Aim of the task:
Could you set down exactly the lines of the data below, starting at the one that holds "Within rev-vdW-DF2, HfTiZr2S2Se6" and ending at the one that holds "HSE06 run on monoclinic", both included, and only those?

Saved entries:
----------------
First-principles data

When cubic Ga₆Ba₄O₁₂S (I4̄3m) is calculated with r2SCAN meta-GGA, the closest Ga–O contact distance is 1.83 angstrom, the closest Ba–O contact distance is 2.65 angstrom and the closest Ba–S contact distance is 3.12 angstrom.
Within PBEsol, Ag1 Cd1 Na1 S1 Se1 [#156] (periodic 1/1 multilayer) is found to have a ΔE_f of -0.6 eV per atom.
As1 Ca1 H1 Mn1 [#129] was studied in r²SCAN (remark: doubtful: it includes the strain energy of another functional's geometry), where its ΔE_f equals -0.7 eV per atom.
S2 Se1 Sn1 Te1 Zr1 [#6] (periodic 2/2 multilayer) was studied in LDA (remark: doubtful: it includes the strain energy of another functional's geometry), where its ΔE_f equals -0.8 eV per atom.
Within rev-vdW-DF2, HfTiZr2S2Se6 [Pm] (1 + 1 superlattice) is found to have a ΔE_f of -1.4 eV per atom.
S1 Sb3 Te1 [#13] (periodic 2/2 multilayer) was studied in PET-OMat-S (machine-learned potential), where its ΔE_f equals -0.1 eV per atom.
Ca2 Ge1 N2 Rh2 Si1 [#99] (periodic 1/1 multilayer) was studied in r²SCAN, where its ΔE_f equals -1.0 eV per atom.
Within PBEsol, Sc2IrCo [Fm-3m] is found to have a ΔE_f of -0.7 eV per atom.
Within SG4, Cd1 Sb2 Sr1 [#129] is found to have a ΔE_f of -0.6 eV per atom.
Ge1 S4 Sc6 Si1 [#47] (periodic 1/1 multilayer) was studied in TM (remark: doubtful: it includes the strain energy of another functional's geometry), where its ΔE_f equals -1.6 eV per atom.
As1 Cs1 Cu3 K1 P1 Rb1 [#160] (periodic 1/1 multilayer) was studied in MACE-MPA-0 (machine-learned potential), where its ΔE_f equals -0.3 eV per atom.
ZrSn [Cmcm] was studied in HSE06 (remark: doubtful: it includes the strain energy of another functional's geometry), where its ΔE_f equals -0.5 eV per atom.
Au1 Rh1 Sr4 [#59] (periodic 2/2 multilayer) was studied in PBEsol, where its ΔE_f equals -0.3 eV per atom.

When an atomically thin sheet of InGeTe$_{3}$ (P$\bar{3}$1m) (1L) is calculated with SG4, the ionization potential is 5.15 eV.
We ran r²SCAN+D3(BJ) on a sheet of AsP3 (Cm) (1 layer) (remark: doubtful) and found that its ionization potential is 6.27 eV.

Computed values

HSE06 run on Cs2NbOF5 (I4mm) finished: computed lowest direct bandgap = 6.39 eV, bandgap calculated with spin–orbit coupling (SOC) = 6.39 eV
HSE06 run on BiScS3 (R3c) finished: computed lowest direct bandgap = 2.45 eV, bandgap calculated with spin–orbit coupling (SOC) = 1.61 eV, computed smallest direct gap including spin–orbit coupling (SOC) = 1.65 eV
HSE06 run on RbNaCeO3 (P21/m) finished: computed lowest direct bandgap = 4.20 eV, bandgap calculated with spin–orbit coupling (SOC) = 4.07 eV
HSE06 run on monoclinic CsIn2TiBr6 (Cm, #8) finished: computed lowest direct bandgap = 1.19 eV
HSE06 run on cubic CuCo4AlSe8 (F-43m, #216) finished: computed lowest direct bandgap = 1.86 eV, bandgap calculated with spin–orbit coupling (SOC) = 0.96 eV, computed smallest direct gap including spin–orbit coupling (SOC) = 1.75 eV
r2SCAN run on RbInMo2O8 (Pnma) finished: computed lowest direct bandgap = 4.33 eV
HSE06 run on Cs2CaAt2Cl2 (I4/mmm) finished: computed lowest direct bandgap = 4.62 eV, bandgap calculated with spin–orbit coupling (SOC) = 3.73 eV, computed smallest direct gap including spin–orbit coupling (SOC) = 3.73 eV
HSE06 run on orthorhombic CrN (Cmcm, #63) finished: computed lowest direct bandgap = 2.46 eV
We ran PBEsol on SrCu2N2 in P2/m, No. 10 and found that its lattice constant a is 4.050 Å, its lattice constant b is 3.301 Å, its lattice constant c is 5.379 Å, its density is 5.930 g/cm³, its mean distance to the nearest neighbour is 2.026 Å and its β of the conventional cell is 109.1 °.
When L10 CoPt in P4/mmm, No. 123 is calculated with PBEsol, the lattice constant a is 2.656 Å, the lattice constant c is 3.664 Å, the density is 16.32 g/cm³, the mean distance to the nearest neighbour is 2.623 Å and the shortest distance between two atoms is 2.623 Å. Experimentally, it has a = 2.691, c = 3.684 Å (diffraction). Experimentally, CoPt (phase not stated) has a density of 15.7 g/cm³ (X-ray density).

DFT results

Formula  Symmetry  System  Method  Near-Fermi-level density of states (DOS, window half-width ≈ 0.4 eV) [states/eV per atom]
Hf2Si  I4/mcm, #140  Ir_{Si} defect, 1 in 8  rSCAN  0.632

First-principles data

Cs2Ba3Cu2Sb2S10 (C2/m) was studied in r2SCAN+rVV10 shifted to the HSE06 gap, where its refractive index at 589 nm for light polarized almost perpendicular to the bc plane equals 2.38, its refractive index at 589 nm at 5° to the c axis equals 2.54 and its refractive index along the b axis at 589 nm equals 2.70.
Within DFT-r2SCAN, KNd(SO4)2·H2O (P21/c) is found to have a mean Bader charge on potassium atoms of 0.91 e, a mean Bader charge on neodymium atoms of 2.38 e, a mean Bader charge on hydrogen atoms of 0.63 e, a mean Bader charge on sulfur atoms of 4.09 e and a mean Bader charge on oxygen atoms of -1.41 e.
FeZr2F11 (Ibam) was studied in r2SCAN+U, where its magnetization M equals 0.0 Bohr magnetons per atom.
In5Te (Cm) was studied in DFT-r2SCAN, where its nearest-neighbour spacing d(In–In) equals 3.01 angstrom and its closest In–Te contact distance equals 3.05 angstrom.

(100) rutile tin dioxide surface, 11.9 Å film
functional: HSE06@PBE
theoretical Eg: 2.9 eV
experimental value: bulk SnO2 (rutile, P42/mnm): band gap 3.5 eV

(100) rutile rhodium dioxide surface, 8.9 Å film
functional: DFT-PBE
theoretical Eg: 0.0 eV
----------------
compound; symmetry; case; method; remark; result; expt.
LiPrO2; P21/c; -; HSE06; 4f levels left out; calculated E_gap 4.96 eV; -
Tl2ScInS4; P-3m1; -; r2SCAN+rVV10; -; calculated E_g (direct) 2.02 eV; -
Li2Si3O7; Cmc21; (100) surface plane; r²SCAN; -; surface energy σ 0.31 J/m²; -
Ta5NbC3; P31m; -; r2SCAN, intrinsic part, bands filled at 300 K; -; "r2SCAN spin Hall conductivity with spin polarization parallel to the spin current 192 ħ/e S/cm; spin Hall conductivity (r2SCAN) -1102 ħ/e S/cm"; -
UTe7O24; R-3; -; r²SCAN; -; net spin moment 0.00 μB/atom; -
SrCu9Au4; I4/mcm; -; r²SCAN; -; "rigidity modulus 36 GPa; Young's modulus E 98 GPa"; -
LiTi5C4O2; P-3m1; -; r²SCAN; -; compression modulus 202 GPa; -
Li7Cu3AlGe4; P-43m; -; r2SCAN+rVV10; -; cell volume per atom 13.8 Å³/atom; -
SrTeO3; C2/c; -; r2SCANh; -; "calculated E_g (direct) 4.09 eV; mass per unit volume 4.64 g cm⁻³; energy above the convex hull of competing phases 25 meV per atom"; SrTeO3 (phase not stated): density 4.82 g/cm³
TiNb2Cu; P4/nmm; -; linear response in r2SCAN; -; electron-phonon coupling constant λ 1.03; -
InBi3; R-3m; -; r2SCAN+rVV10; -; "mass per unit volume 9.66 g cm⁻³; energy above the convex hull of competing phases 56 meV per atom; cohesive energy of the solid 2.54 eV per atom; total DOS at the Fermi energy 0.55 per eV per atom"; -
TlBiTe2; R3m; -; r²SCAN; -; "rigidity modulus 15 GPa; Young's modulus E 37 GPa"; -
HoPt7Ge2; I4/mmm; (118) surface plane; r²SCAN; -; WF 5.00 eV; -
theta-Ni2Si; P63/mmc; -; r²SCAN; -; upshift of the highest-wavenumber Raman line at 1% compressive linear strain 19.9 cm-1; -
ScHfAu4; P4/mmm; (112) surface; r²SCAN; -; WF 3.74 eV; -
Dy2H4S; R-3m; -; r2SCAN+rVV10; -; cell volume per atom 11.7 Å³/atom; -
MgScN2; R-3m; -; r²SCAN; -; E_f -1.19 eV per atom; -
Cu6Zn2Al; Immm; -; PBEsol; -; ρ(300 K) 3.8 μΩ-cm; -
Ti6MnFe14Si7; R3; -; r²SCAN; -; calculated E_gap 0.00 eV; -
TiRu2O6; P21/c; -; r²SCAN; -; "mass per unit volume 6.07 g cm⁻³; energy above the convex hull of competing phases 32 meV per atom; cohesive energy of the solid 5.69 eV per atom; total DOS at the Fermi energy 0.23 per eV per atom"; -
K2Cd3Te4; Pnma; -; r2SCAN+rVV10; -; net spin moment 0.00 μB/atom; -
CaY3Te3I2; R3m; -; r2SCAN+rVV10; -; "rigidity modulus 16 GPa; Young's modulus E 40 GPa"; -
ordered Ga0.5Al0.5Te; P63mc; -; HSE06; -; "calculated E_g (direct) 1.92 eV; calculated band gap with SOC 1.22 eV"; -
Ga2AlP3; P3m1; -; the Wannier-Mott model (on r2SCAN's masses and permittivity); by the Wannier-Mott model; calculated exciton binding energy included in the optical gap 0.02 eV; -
----------------
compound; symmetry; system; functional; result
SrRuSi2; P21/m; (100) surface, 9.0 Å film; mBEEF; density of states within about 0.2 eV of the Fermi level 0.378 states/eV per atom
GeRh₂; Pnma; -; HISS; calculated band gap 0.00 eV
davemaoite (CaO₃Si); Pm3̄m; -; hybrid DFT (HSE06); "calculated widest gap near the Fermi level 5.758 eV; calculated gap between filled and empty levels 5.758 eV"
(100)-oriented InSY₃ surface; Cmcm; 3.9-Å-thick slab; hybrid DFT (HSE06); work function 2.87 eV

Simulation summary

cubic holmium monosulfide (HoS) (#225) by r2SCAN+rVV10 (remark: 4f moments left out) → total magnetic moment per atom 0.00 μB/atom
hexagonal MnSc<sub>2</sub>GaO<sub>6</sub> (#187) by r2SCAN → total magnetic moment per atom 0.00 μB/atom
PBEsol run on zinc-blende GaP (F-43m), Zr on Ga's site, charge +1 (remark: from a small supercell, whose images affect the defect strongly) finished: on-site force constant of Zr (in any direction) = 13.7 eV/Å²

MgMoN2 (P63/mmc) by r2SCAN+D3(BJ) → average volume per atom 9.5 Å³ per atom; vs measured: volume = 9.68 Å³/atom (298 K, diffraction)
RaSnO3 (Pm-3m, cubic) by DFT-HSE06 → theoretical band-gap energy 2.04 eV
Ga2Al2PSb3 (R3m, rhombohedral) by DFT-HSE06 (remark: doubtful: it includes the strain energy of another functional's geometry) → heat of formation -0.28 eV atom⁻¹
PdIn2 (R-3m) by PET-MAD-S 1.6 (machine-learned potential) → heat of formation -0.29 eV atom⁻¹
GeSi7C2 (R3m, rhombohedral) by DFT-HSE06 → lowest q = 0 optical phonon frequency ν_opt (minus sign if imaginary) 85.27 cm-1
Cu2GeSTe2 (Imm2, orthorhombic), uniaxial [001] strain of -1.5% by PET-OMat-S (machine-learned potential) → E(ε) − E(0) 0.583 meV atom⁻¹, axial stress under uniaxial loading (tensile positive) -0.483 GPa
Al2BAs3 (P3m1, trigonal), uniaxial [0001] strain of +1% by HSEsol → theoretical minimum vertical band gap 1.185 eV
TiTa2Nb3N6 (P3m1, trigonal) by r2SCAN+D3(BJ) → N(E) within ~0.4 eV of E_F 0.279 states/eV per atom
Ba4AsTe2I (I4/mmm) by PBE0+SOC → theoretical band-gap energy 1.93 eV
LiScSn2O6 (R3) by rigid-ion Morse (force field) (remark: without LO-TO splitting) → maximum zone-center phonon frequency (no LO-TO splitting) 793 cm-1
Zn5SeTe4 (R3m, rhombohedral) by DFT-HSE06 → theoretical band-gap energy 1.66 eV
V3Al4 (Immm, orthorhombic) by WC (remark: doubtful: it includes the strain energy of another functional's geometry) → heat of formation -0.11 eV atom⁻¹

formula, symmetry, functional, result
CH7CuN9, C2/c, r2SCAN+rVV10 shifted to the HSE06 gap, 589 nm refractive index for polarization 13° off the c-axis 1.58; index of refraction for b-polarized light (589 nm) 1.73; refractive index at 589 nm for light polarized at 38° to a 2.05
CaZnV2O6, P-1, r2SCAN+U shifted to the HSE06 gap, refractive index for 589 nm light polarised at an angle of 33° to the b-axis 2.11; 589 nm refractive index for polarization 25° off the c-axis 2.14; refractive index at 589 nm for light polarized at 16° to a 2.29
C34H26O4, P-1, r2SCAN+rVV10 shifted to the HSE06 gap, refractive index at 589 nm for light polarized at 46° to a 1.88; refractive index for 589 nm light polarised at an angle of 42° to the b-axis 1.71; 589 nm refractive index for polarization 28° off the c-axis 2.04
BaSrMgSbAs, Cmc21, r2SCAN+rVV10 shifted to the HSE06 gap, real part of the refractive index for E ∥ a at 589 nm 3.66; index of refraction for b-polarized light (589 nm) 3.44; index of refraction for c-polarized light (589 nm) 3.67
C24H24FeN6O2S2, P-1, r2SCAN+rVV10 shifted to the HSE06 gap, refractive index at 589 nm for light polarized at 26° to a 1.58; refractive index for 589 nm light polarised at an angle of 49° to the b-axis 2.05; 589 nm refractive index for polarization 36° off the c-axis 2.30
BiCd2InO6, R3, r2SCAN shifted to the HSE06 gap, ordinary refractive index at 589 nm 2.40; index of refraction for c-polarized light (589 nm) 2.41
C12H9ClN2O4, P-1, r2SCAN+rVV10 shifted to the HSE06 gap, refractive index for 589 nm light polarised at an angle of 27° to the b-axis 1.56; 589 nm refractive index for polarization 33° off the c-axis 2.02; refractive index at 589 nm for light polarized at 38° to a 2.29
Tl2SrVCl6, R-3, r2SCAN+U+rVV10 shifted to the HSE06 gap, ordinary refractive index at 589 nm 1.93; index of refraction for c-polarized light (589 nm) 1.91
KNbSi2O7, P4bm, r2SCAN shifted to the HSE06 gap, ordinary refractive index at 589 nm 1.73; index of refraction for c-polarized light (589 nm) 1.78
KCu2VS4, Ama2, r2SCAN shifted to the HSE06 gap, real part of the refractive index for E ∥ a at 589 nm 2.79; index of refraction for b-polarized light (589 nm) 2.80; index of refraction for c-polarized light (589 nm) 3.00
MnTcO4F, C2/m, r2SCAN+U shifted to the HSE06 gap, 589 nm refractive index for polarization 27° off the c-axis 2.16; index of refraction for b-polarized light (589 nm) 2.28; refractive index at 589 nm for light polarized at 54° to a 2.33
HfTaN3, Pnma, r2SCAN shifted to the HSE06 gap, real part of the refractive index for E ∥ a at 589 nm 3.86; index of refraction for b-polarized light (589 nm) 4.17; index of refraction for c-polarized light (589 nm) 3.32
----------------
Answer box:
Within rev-vdW-DF2, HfTiZr2S2Se6 [Pm] (1 + 1 superlattice) is found to have a ΔE_f of -1.4 eV per atom.
S1 Sb3 Te1 [#13] (periodic 2/2 multilayer) was studied in PET-OMat-S (machine-learned potential), where its ΔE_f equals -0.1 eV per atom.
Ca2 Ge1 N2 Rh2 Si1 [#99] (periodic 1/1 multilayer) was studied in r²SCAN, where its ΔE_f equals -1.0 eV per atom.
Within PBEsol, Sc2IrCo [Fm-3m] is found to have a ΔE_f of -0.7 eV per atom.
Within SG4, Cd1 Sb2 Sr1 [#129] is found to have a ΔE_f of -0.6 eV per atom.
Ge1 S4 Sc6 Si1 [#47] (periodic 1/1 multilayer) was studied in TM (remark: doubtful: it includes the strain energy of another functional's geometry), where its ΔE_f equals -1.6 eV per atom.
As1 Cs1 Cu3 K1 P1 Rb1 [#160] (periodic 1/1 multilayer) was studied in MACE-MPA-0 (machine-learned potential), where its ΔE_f equals -0.3 eV per atom.
ZrSn [Cmcm] was studied in HSE06 (remark: doubtful: it includes the strain energy of another functional's geometry), where its ΔE_f equals -0.5 eV per atom.
Au1 Rh1 Sr4 [#59] (periodic 2/2 multilayer) was studied in PBEsol, where its ΔE_f equals -0.3 eV per atom.

When an atomically thin sheet of InGeTe$_{3}$ (P$\bar{3}$1m) (1L) is calculated with SG4, the ionization potential is 5.15 eV.
We ran r²SCAN+D3(BJ) on a sheet of AsP3 (Cm) (1 layer) (remark: doubtful) and found that its ionization potential is 6.27 eV.

Computed values

HSE06 run on Cs2NbOF5 (I4mm) finished: computed lowest direct bandgap = 6.39 eV, bandgap calculated with spin–orbit coupling (SOC) = 6.39 eV
HSE06 run on BiScS3 (R3c) finished: computed lowest direct bandgap = 2.45 eV, bandgap calculated with spin–orbit coupling (SOC) = 1.61 eV, computed smallest direct gap including spin–orbit coupling (SOC) = 1.65 eV
HSE06 run on RbNaCeO3 (P21/m) finished: computed lowest direct bandgap = 4.20 eV, bandgap calculated with spin–orbit coupling (SOC) = 4.07 eV
HSE06 run on monoclinic CsIn2TiBr6 (Cm, #8) finished: computed lowest direct bandgap = 1.19 eV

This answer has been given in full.